This is easily among the shortlist of my all time favorite games. Everything about it is enjoyable.
We had three players last night and here’s how we ran it:
- Standard 3-player starting positions with the home worlds at maximum distance from each other… but with every empty spot having a deep space terrain chit in them because we like having more stuff to explore even if the map isn’t 100% fair.
- We played with the “standard” Close Encounters expansion rules… but with Flagships and Nebula Mining from the optional/advanced section. (This gives a jolt to both the exploit and explore portions of the game by giving you an incentive to build a bigger economic engine while also making it easy to explore without having to build CA’s first.)
- We used the Replicators production sheets and monster sized terrain tiles. Advanced construction was available, but nobody ended up buying it. The new advantage and tech cards were in the deck… and the new terrain was all in the mix as well. (And I gotta say, the pirate ships and space folds are an AWESOMELY fun addition to the game.)
We dealt out two Empire Advantage cards and let everyone pick one.

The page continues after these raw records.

Computed values

- Ga4AlSb5 (Imm2): PBEsol+D3 (remark: doubtful: it includes the strain energy of another functional's geometry) heat of formation -0.12 eV/atom
- platinum disulfide (P-3m1, No. 164), 2D sheet, 2 ML: HSE03 calculated band gap 1.32 eV [expt.: PtS2 (1T layered, P-3m1): band gap 1.03 eV (few layers, film, 3.8 nm, 77 K, STS)]
- Sr2ZrTiO6 (Pmm2, No. 25): r2SCAN (remark: doubtful: it includes the strain energy of another functional's geometry) heat of formation -3.52 eV/atom
- Zr2PtZn (P4mm, No. 99): PBEsol cell length a 3.348 Å, cell length c 6.464 Å, mass per unit volume 10.15 g/cm³, average nearest-neighbor distance 2.783 Å, smallest interatomic separation 2.734 Å
- NbMoW2Se8 (Pmm2, No. 25): GFN1-xTB (tight binding) bulk modulus 52 GPa
- BST50 (Cm, No. 8), neutral Ti-site vacancy (site 1 of 2), calculated in a cell of 30 atoms: LDA average nearest-neighbor outward relaxation at the defect site 0.111 Å, maximum host-atom displacement 0.232 Å
- HfTa3WC5 (Cm, No. 8), neutral C-site vacancy (site 4 of 5), calculated in a cell of 30 atoms: rev-vdW-DF2 DOS within ~0.4 eV of E_F 0.317 states/eV per atom
- TaV3 (Fm-3m): PBE DOS within ~0.4 eV of E_F 1.547 states/eV per atom
- TiNbCN (R3m), neutral Nb-on-Ti antisite, 28-atom cell: PBE DOS within ~0.4 eV of E_F 0.342 states/eV per atom
- Cd3SSeTe (Imm2), (100) surface, 8.9 Å film: LAK electron affinity (EA) 4.08 eV
- TaSeSI2, 2D sheet: PBEsol valence band maximum below the vacuum level 4.96 eV
- Ga4AlIn3Sb8 (R3m, No. 160): r2SCAN (remark: doubtful: it includes the strain energy of another functional's geometry) ΔE_mix vs. R3m GaAlSb2 and R3m GaInSb2 2.235 meV per atom
- HfSnS4 (Imma): r2SCAN cell length a 7.295 Å, b 7.346 Å, cell length c 10.51 Å, mass per unit volume 5.019 g/cm³, average nearest-neighbor distance 2.550 Å, smallest interatomic separation 2.541 Å
- pyrite-type platinum dibismuthide (001) surface (Pa-3, No. 205), 10.1-Å-thick slab: rev-vdW-DF2 DOS within ~0.2 eV of E_F 0.419 states/eV per atom
- GdCo4Ni (Cmmm, No. 65): MACE-MPA-0 (machine-learned potential) polycrystalline transverse sound velocity 2.607 km s⁻¹, Debye temperature derived from elastic moduli 361.6 K
- tungsten, (110) surface slab, ≈11 Å thick, W → Ti substitution at the outermost W sites: PBE net magnetic moment μ 0.00 μB per atom
- PdPTe (010) surface (Cm, No. 8), 3.6-Å-thick slab: PBEsol DOS within ~0.2 eV of E_F 0.409 states/eV per atom
- indium phosphide, (110) surface slab, ≈8 Å thick, P → Sb substitution at the outermost P sites: BLYP calculated lowest direct bandgap 0.670 eV
- MoWSe4 (P-3m1), Sb substituting for Se (site 2 of 4), 1 in 24: PBE+D3(BJ) cell length a 3.287 Å, average bond length at the dopant site (3 nearest neighbors) 2.744 Å, change in cell volume per atom 0.534 %
- ordered Hf0.75Zr0.25O2 (Amm2, No. 38), vanadium atom occupying a Hf lattice site (site 2 of 2), 1 in every 6 substituted: LAK net μ_spin per cell 0.999 μB, maximum spin magnetic moment on a single atom 0.986 μB
- NiSi (Pmmn), (010) surface, 9.8 Å film: PBEsol average nearest-neighbor distance 2.310 Å, film thickness (nucleus to nucleus) 8.149 Å, smallest interatomic separation 2.263 Å
- CsRbZrF6 (P3m1): PBEsol heat of formation -3.43 eV/atom
- HfTaC2 (R-3m, No. 166), Cl atom occupying a C lattice site, x_Cl = 7.14%: LDA cell length a 3.208 Å, cell length c 15.76 Å, average bond length at the dopant site (6 nearest neighbors) 2.486 Å, change in cell volume per atom 3.149 %
- GeBiSbTe4 (R3m, No. 160), 2D sheet, 2 ML: SCAN (remark: doubtful: it includes the strain energy of another functional's geometry) energy of cleavage 0.17 J m-2
- TiTa2Al9 (C2/m, No. 12): SevenNet-0 (machine-learned potential) isotropic shear modulus μ (Hill approximation) 26.11 GPa, VRH Young's modulus 73.09 GPa, maximum zone-centre vibrational frequency of the computational cell 331.7 cm^-1, Poisson's ratio ν_H in the Hill approximation 0.400, longitudinal wave speed c_L in a polycrystal 5.250 km s⁻¹, polycrystalline transverse sound velocity 2.148 km s⁻¹
- ordered W0.5Mo0.5O2 (100) surface (Cmmm, No. 65), 10.5-Å-thick slab: PBEsol average nearest-neighbor distance 1.942 Å, film thickness (nucleus to nucleus) 9.948 Å, smallest interatomic separation 1.831 Å
- nickel(II) oxide (R-3m, No. 166), Au atom occupying a Ni lattice site, 1 in every 14 substituted: PBE+U net μ_spin per cell 1 μB, maximum spin magnetic moment on a single atom 1.605 μB
- Hf2Zr2C3N (R-3m, No. 166), neutral N self-interstitial, calculated in a cell of 32 atoms: PBEsol maximum host-atom displacement 0.169 Å
- ordered AlAs0.25Sb0.75 (010) surface (Cm, No. 8), 8.6-Å-thick slab: LDA valence band maximum below the vacuum level 5.13 eV
- ordered Mg0.5Zn0.5Se (10-10) surface (P6_3mc, No. 186), 10.6-Å-thick slab: PBEsol valence band maximum below the vacuum level 6.09 eV
- orthorhombic silver indium sulfide (110) surface, 10.6-Å-thick slab: HSE06@PBE valence band maximum below the vacuum level 6.62 eV
- SnPtS4 (P2/m, No. 10), 2D sheet, 1-layer slab: LDA electron affinity (EA) 5.15 eV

Person to my left chose Powerful Psychics which gave him free exploration-1 plus he could inspect counter stacks next to exploration ships. The guy to my right took House of speed– everything of his was move-7 with an across the board -2 penalty to defense. I took Immortals, which increased the cost of my colony ships by +2 but allowed me to ignore one hit per combat round.
I decided to build Attack-1, Defense-1, Move-3, Fighter-1 carrier groups and sent a couple to attack the House of Speed. I made several mistakes with this attack and it ended in disaster. One, I telegraphed the attack before I needed to by moving into his space just before a turn break. This allowed him to set his production up for defense– a big ol’ stack of defense-2 battle cruisers. Further, I had a chance to fight his fleet piecemeal, but instead moved to where he could concentrate his forces against me. Finally… I forgot to use my empire ability when it might actually have turned the tide.

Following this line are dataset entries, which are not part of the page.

crystal; space group; case; functional; remark; result; experimental value
SnSi4C2Ge3; R3m; -; rev-vdW-DF2; -; "lattice constant a 3.296 Å; lattice constant c 55.07 Å; density 4.549 g/cm³; mean distance to the nearest neighbour 2.153 Å"; -
cubic AlBiO3; -; under 5 GPa; r2SCAN; -; "lattice constant a 3.729 Å; density 9.093 g/cm³; mean distance to the nearest neighbour 2.019 Å; shortest distance from Al to its first shell of neighbours 1.865 Å; longest distance from Al to its first shell of neighbours 1.865 Å; change in volume -2.233 %"; AlBiO3 (perovskite, R3c) at ambient pressure: density = 8.201 g/cm³ (from unit-cell volume)
Hf3Zr2N5; R-3m; -1% (0001) biaxial strain; PBE; -; "lattice constant a 3.190 Å; lattice constant c 39.93 Å; density 11.16 g/cm³; mean distance to the nearest neighbour 2.251 Å; shortest distance from Hf to its first shell of neighbours 2.226 Å; longest distance from Hf to its first shell of neighbours 2.276 Å"; -
InCuO; Cmme; -; PBE; -; "lattice constant a 6.012 Å; lattice constant b 8.350 Å; lattice constant c 4.461 Å; density 5.765 g/cm³; mean distance to the nearest neighbour 2.027 Å"; -
MgZn4O5; I-4m2; -; PBEsol; -; "lattice constant a 3.235 Å; lattice constant c 22.64 Å; density 5.128 g/cm³; mean distance to the nearest neighbour 1.972 Å; shortest distance from O to its first shell of neighbours 1.966 Å; longest distance from O to its first shell of neighbours 1.979 Å"; -
Ba2ZrTiO6; Pmm2; under 6 GPa; PBE; -; "lattice constant a 4.090 Å; lattice constant b 8.087 Å; lattice constant c 4.139 Å; density 6.183 g/cm³; mean distance to the nearest neighbour 2.134 Å; shortest distance from O to its first shell of neighbours 1.830 Å"; -
Sr2TiNbO6; P4/mmm; +1.5% (001) biaxial strain; PBE; -; "lattice constant a 4.067 Å; lattice constant c 7.943 Å; density 5.207 g/cm³; mean distance to the nearest neighbour 2.158 Å; shortest distance from Nb to its first shell of neighbours 1.995 Å; longest distance from Nb to its first shell of neighbours 2.033 Å"; -
CuGaO2; P4mm; -; rev-vdW-DF2; -; "lattice constant a 3.943 Å; lattice constant c 3.251 Å; density 5.430 g/cm³; mean distance to the nearest neighbour 1.996 Å"; CuGaO2 (R-3m): density = 6.034 g/cm³ (X-ray)
Sn3Ge3N8; Pm; +1% (001) biaxial strain; PBEsol; -; "lattice constant a 8.351 Å; lattice constant b 3.274 Å; lattice constant c 8.421 Å; density 5.661 g/cm³; mean distance to the nearest neighbour 1.898 Å; shortest distance from Sn to its first shell of neighbours 1.995 Å"; -
GaAl3O6; R3; +0.75% biaxial strain in the (11-20) plane; PBEsol; -; "lattice constant a 4.854 Å; lattice constant c 13.22 Å; density 4.584 g/cm³; mean distance to the nearest neighbour 1.876 Å; shortest distance from Al to its first shell of neighbours 1.866 Å; longest distance from Al to its first shell of neighbours 2.001 Å"; -
ilmenite CoMnO3; -; -1.6% (0001) biaxial strain; PBEsol; not the ground state; "lattice constant a 4.772 Å; lattice constant c 13.93 Å; density 5.872 g/cm³; mean distance to the nearest neighbour 1.894 Å; shortest distance from Mn to its first shell of neighbours 1.877 Å; longest distance from Mn to its first shell of neighbours 1.924 Å"; unstrained CoMnO3 (ilmenite, R-3): a = 4.933, c = 13.71 Å (298 K)
CdMnSSe; Cm; -; PBEsol; -; "lattice constant a 15.13 Å; lattice constant b 4.122 Å; lattice constant c 7.136 Å; density 4.712 g/cm³; mean distance to the nearest neighbour 2.460 Å; β of the conventional cell 118.1 °"; -
Ba6GeN2Te; P-6m2; -; PBE; -; "lattice constant a 7.624 Å; lattice constant c 6.736 Å; density 5.154 g/cm³; mean distance to the nearest neighbour 2.923 Å; shortest distance from N to its first shell of neighbours 2.693 Å; longest distance from N to its first shell of neighbours 2.712 Å"; -
MoSeS; P-3m1; -; r2SCAN+D3(BJ); -; "lattice constant a 3.233 Å; lattice constant c 25.34 Å; density 5.994 g/cm³; mean distance to the nearest neighbour 2.464 Å; shortest distance from Se to its first shell of neighbours 2.512 Å; longest distance from Se to its first shell of neighbours 2.513 Å"; -
Ge4SSe2Te; Pm; uniaxially strained by +1% along [100]; rev-vdW-DF2; -; "lattice constant a 4.508 Å; lattice constant b 3.904 Å; lattice constant c 11.07 Å; density 5.183 g/cm³; mean distance to the nearest neighbour 2.557 Å; shortest distance from S to its first shell of neighbours 2.411 Å"; -
Ti2TaMoSi4; Pmm2; -0.75% (001) biaxial strain; PBE; -; "lattice constant a 3.009 Å; lattice constant b 8.073 Å; lattice constant c 4.950 Å; density 6.697 g/cm³; mean distance to the nearest neighbour 2.609 Å; shortest distance from Ta to its first shell of neighbours 2.664 Å"; -
Ga4Al2N5P; P3m1; -; PBE; -; "lattice constant a 3.282 Å; lattice constant c 16.26 Å; density 4.749 g/cm³; mean distance to the nearest neighbour 1.977 Å; shortest distance from P to its first shell of neighbours 2.222 Å; longest distance from P to its first shell of neighbours 2.387 Å"; -
ZnAl2ZrN4; Pm; under 6 GPa; PBEsol; -; "lattice constant a 5.249 Å; lattice constant b 3.246 Å; lattice constant c 5.427 Å; density 4.787 g/cm³; mean distance to the nearest neighbour 1.905 Å; shortest distance from Zn to its first shell of neighbours 1.984 Å"; -
La2FeAlO6; R-3; -0.8% (0001) biaxial strain; PBEsol; -; "lattice constant a 5.320 Å; lattice constant c 13.07 Å; density 7.098 g/cm³; mean distance to the nearest neighbour 2.000 Å; shortest distance from Al to its first shell of neighbours 1.880 Å; longest distance from Al to its first shell of neighbours 1.880 Å"; -
Ge2STe; Cm; uniaxially strained by +2.4% along [100]; PBE; doubtful; lattice constant a 7.711 Å; -
InGaPSb; P3m1; +0.5% (0001) biaxial strain; PBEsol; -; "lattice constant a 4.246 Å; lattice constant c 6.944 Å; density 5.166 g/cm³; mean distance to the nearest neighbour 2.487 Å; shortest distance from Ga to its first shell of neighbours 2.370 Å; longest distance from Ga to its first shell of neighbours 2.625 Å"; -
Hg2Cd2S3Se; P3m1; -; r2SCAN; -; "lattice constant a 4.225 Å; lattice constant c 13.79 Å; density 6.238 g/cm³; mean distance to the nearest neighbour 2.574 Å; shortest distance from S to its first shell of neighbours 2.558 Å; longest distance from S to its first shell of neighbours 2.582 Å"; -
MoO3; Cmcm; uniaxially strained by -2.4% along [001]; rev-vdW-DF2; -; "lattice constant a 3.777 Å; lattice constant b 14.78 Å; lattice constant c 3.658 Å; density 4.682 g/cm³; mean distance to the nearest neighbour 1.797 Å; shortest distance from Mo to its first shell of neighbours 1.679 Å"; unstrained MoO3 (Pnma): density = 4.7 g/cm³ (298 K)
SnGe2Si3N8; Pm; uniaxially strained by -1% along [010]; PBE; -; "lattice constant a 7.871 Å; lattice constant b 3.037 Å; lattice constant c 8.003 Å; density 4.521 g/cm³; mean distance to the nearest neighbour 1.790 Å; shortest distance from Sn to its first shell of neighbours 1.974 Å"; -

Okay, so sometimes you have to live and learn in the middle of a six hour game…! Doh!
What to do…? I built more carriers and fighters… possibly for defense at first… but later in order to just have something to throw at someone. It turned into a monster fleet of 21 fighters and 3 destroyers with another carrier group serving as a flimsy backstop.
The terrain ended up placing a Fold in Space and a Warp Point in just the right place that I could attack the Powerful Psychics without exploring the space between us first. (I had no flagship anymore, so that was a great windfall.) I moved into the Warp Point and asked, “okay, who’s with me?” The Psychics waffled and The House of Speed nodded as if he understood. There we go! I move toward the Psychic’s space!
Finishing out the turn, I made yet another critical error in the context of an invasion: I could have moved to destroy his forward ship yards but instead burned down a defenseless colony planet. Stupid! The House of Speed was following me in with his fleets, though, and he chose to go around an irritating base and instead position himself to threaten the Psychics’ fleets. After the turn break, twelve hull units worth of ships appeared at the ship yard.
I’d bid 10 for the turn order and moved away from the defending fleets and toward the home world. My position meant that he could not concentrate both of his fleets on me at once. (Hey, sometimes I learn from my mistakes!) In response to this, the Psychics concentrated their efforts against the House of Speed, and an extremely large battle ensued. By the time the dust had settled, the Psychics were reduce to about 1/3rd of their former number of units… and he had an awesome Elite rated Attack-2 Defense-2 Move-3 Battlecruiser which he was very proud of.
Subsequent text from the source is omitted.